In the new national curriculum, which we introduced in 2014, maintained primary schools are required to teach swimming and water safety. Pupils are required to be taught how to swim competently, confidently and proficiently over a distance of at least 25 metres, covering a range of strokes. It also requires pupils to be taught to perform self-rescue in different water-based situations.
No doubt the Minister agrees with the Prime Minister, who told the House last week, when I raised with her the case of Michael Scaife, who tragically drowned in Slough, that she recognises there is more to do on water safety education. The curriculum swimming and water safety recommendations were made nearly a year ago. On this, the last day of the Royal Life Saving Society’s annual Drowning Prevention Week, will the Minister agree to prioritise the implementation of those recommendations?
We were all very sorry to hear about the tragic death of Michael Scaife, who drowned while trying to save a friend. The Government take swimming and water safety very seriously, which is why we improved the national curriculum and why we support the National Water Safety Forum’s national drowning prevention strategy. The group the hon. Gentleman refers to published its report in July 2016. We then established an implementation group and the Government are currently reviewing the recommendations that came out of that report.
The children’s Minister—the Under-Secretary of State for Education, the hon. Member for Stratford-on-Avon (Nadhim Zahawi)—was the founder and the first chair of the all-party group on water safety and drowning prevention. Like me, he had constituents who tragically lost their lives, which was why the group was set up. Ross Irwin in my constituency drowned in Christmas 2016 and two schoolgirls drowned a couple of years previously in the same river, the River Wear. So I know this is an issue very close to the Minister’s heart and a number of colleagues from across the House have had constituents dying in such circumstances. Given that almost a third of all pupils leaving primary school are unable to swim and do not have basic water safety skills, will the Minister make it his personal ambition to ensure that every child leaves school knowing the dangers of open water and cold water shock, as well as knowing how to swim?

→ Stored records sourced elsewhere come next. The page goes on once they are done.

DFT results

compound	symmetry	case	functional	remark	result
Cs1 K1 O1	C2/m, No. 12	neutral potassium interstitial, 36-atom cell, μi = μi(pure element)	GGA-PBEsol	-	defect formation enthalpy ΔHf 0.51 eV
Ag2 Ga9 Mg3	C2/m, No. 12	lead incorporated on the silver sublattice, substitution level 1/4	r²SCAN+SOC	doubtful: it includes the strain energy of another functional's geometry	substitution energy 1.53 eV
Al1 Au3 Ba4	Pmm2, No. 25	neutral aluminum antisite on the gold site (site 2 of 3), 32-atom cell, μi = μi(pure element)	r²SCAN+SOC	doubtful: it includes the strain energy of another functional's geometry	defect formation enthalpy ΔHf 1.25 eV
Ge1 Sb1 Te1	Pnna, No. 52	-	rev-vdW-DF2	-	mh* (harmonic average over directions) 0.377 mₑ
NiSe	P-3m1	sheet, 2 layers	DFT-LDA	-	work function φ 4.69 eV
(11-20)-oriented Bi2 Cs1 Na5 surface	P3m1, No. 156	slab thickness = 8.2 Å	DFT-LDA	-	work function φ 2.54 eV
Mo1 Nb1 Se8 Ta2	P-6m2, No. 187	bismuth incorporated on the tantalum sublattice, 25% Bi-doped	HSE	-	D(E) averaged from about 0.4 eV below to about 0.4 eV above EF 0.438 states/eV per atom
Al2 Ca1 Pd3	P6/mmm, No. 191	-	SevenNet-0 (machine-learned potential)	-	compression modulus 104 GPa
(100)-oriented La1 Mg2 Zn4 surface	I4/mmm, No. 139	slab thickness = 3.5 Å	r²SCAN	-	D(E) averaged from about 0.2 eV below to about 0.2 eV above EF 0.866 states/eV per atom
Bi1 Cu2 La1 O2 Te2	P4mm, No. 99	-	HSE	-	calculated largest eigenvalue gap in the neighborhood of the Fermi level 0.664 eV; calculated occupied-unoccupied gap 0.664 eV
Ac1 F6 Ga1	R-3m, No. 166	-	r²SCAN	-	calculated Eg^dir 7.173 eV
AgH4WNS4	I-4	P substituting for N, 1 in 4	r²SCAN+D3(BJ)	-	substitution energy 2.03 eV
Cu3 Ni4 Pd1	P2/c, No. 13	gold incorporated on the copper sublattice (site 1 of 2), substitution level 1/12	r²SCAN+rVV10	doubtful: it includes the strain energy of another functional's geometry	substitution energy 0.25 eV
(100)-oriented Cu1 Ge1 Si1 Ti1 surface	P4/nmm, No. 129	slab thickness = 10.8 Å	r²SCAN+SOC	-	work function φ 4.63 eV
Ag1 Cr1 F1 O3	C2/m, No. 12	two-dimensional structure, 2-layer slab	HSE06+D3	-	calculated Eg^dir 3.279 eV
dicalcium plumbide (Ca2Pb)	Pnma, No. 62	(100) face, slab thickness = 11.0 Å	r²SCAN	-	valence band maximum below the vacuum level 2.84 eV
hafnium germanate (HfGeO4)	P4/nbm, No. 125	(100) face, slab thickness = 5.1 Å	r²SCAN	-	valence band maximum below the vacuum level 7.68 eV
Nb1 O10 V1 W2	C2, No. 5	-	HSE	-	total magnetic moment per atom 0.14 μB per atom
Cd6 Hg1 Te7	R3m, No. 160	neutral cadmium antisite on the tellurium site (site 2 of 7), 42-atom cell, μi = μi(pure element)	MACE-MPA-0+D3(BJ) (machine-learned potential)	-	defect formation enthalpy ΔHf 2.40 eV
H8CdC4N6S4	P-1	-	rev-vdW-DF2	-	calculated largest eigenvalue gap in the neighborhood of the Fermi level 3.341 eV; calculated occupied-unoccupied gap 3.341 eV
Fe1 La1	R-3m, No. 166	-	PBEsol+DMFT	-	highest long-lived on-site d-electron moment in the paramagnetic (PM) phase 0.913 μB; maximum short-time (τ = 0) d-shell moment 1.978 μB
delafossite PdCoO2	R-3m, No. 166	manganese incorporated on the cobalt sublattice, substitution level 1/7	GGA-PBEsol	-	D(E) averaged from about 0.4 eV below to about 0.4 eV above EF 0.385 states/eV per atom; spin polarisation near the Fermi level -14.45 %; net magnetic moment of the simulation cell (spin only) 2.485 μB; max. atomic spin moment ms 2.365 μB
InGaAl2P4	Amm2	Ti substituting for In, 1 in 4	DFT-LDA	doubtful: it includes the strain energy of another functional's geometry	substitution energy 0.23 eV
Co3 Fe2	-	(0001) slab, ≈8-Å-thick layer, film plane {111} in the underlying cubic frame, outermost Co exchanged for Mn	r²SCAN	-	D(E) averaged from about 0.2 eV below to about 0.2 eV above EF 0.584 states/eV per atom; spin polarisation near the Fermi level -62.45 %; max. atomic spin moment ms 4.205 μB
DFT results

r2SCAN+rVV10 gives Mo(CO)6 adsorbed on a free monolayer of MoS2 (coverage 0.72 per nm², intact) (remark: not checked against measurements) an adsorption energy (negative if bound) of -0.37 eV.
Simulation summary

Compound & Symmetry & Method & ΔEf [eV/atom] \\
\hline
LuVMo2 & P2/m & GGA-PBE & 0.28 \\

At the SCAN level, TaWMoP3 (Cm) (remark: doubtful: it includes the strain energy of another functional's geometry) shows an energy of formation of -0.63 eV/atom.
At the vdW-DF3-opt2 level, ZnAgAu2 (P4/mmm) shows a volume of 16.5 Å³/atom.
At the AM05 level, Ti5Si (R32) shows a calculated band gap of 0.00 eV.
At the MS-PBEl level, Cd4RbP2As (R-3m) shows a volume of 26.5 Å³/atom.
With GGA-PBE, we obtain for LuCu₂InO₄ (P-3m1, no. 164) (remark: doubtful) an enthalpy of formation of -1.7 eV per atom. With GGA-PBE, we obtain for SnCdO₂ (I4mm, no. 107) a mean atomic volume of 19 A^3/atom. Calculations on Cd3GaN (Pm-3m) with GGA-PBEsol yield a bulk modulus K of 74 GPa. Calculations on magnesium germanium nitride (R-3m, no. 166) (under uniaxial strain of +0.8% in the [0001] direction) with GGA-PBE yield a lowest ω_opt(Γ) (< 0 if imaginary) of 198.7 cm-1, a one-third of the trace of the high-frequency dielectric tensor of 6.414, a static refractive index n(0) averaged over directions of 2.533 and an extraordinary minus ordinary refractive index of -0.210.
compound; symmetry; system; theory; remark; result
Sn2Ga2Ca3; #71; Cu_{i}; r2SCAN; -; "Cu–host binding energy for a single guest atom -0.54 eV; excess volume of the cell with one added Cu atom over the pristine cell 7.7 Å3; M_tot(host cell + one Cu atom) − M_tot(host cell) 0.00 μ_B"
MgHgZn2Se4; I-42m; interstitial Cu; r2SCAN+rVV10; may include the filling of a band; Cu–host binding energy for a single guest atom -2.00 eV
Hf7As4; C2/m; interstitial Cu; r2SCAN; -; "Cu–host binding energy for a single guest atom -0.48 eV; excess volume of the cell with one added Cu atom over the pristine cell 9.5 Å3; M_tot(host cell + one Cu atom) − M_tot(host cell) -1.52 μ_B"
MnGeN2; #33; Cu_{i}; r2SCAN; with the framework broken; Cu–host binding energy for a single guest atom -4.25 eV
Cd3BeSe4; P-43m; interstitial Cu; r2SCAN+rVV10; may include the filling of a band; Cu–host binding energy for a single guest atom -2.18 eV
Ba2HoCu2CoO7; Pmmm; interstitial Cu; r2SCAN+U; 4f moments left out; "Cu–host binding energy for a single guest atom -1.28 eV; excess volume of the cell with one added Cu atom over the pristine cell 30.4 Å3; M_tot(host cell + one Cu atom) − M_tot(host cell) 1 μ_B"
Sc4In2O9; P-3c1; interstitial Cu; r2SCAN; may include the filling of a band, with the framework broken; Cu–host binding energy for a single guest atom -4.48 eV
Hf6C5; #12; Cu_{i}; r2SCAN; -; "Cu–host binding energy for a single guest atom -2.13 eV; excess volume of the cell with one added Cu atom over the pristine cell 10.6 Å3; M_tot(host cell + one Cu atom) − M_tot(host cell) 0.00 μ_B"
antiferroelectric ZrPbO3; -; Cu_{i}; r2SCAN; may include the filling of a band; Cu–host binding energy for a single guest atom -3.30 eV
GaV2C; #194; Cu_{i}; r2SCAN; -; "Cu–host binding energy for a single guest atom -1.98 eV; excess volume of the cell with one added Cu atom over the pristine cell 11.9 Å3; M_tot(host cell + one Cu atom) − M_tot(host cell) 0.00 μ_B"
Nd3SbTe2; #71; Cu_{i}; r2SCAN+rVV10; 4f moments left out; "Cu–host binding energy for a single guest atom -1.14 eV; excess volume of the cell with one added Cu atom over the pristine cell 7.6 Å3; M_tot(host cell + one Cu atom) − M_tot(host cell) 0.00 μ_B"
MgB7; #74; Cu_{i}; r2SCAN; may include the filling of a band; Cu–host binding energy for a single guest atom -2.87 eV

I pay tribute to the hon. Lady for the work that she has been doing over several years to ensure that children are better informed about the dangers of water and how to be safe in and around it. I thank her for her campaigns and that of the father of Ross Irwin, to whom I also pay tribute. Thanks to the Royal Life Saving Society and Sunderland City Council, there are now improved water safety measures in place at the Fatfield riverside on the River Wear. We take these issues very seriously, which is why we improved the curriculum and why this Government asked an independent group of experts from across the swimming sector to submit an independent report, setting out how we can improve swimming and the swimming curriculum in our schools.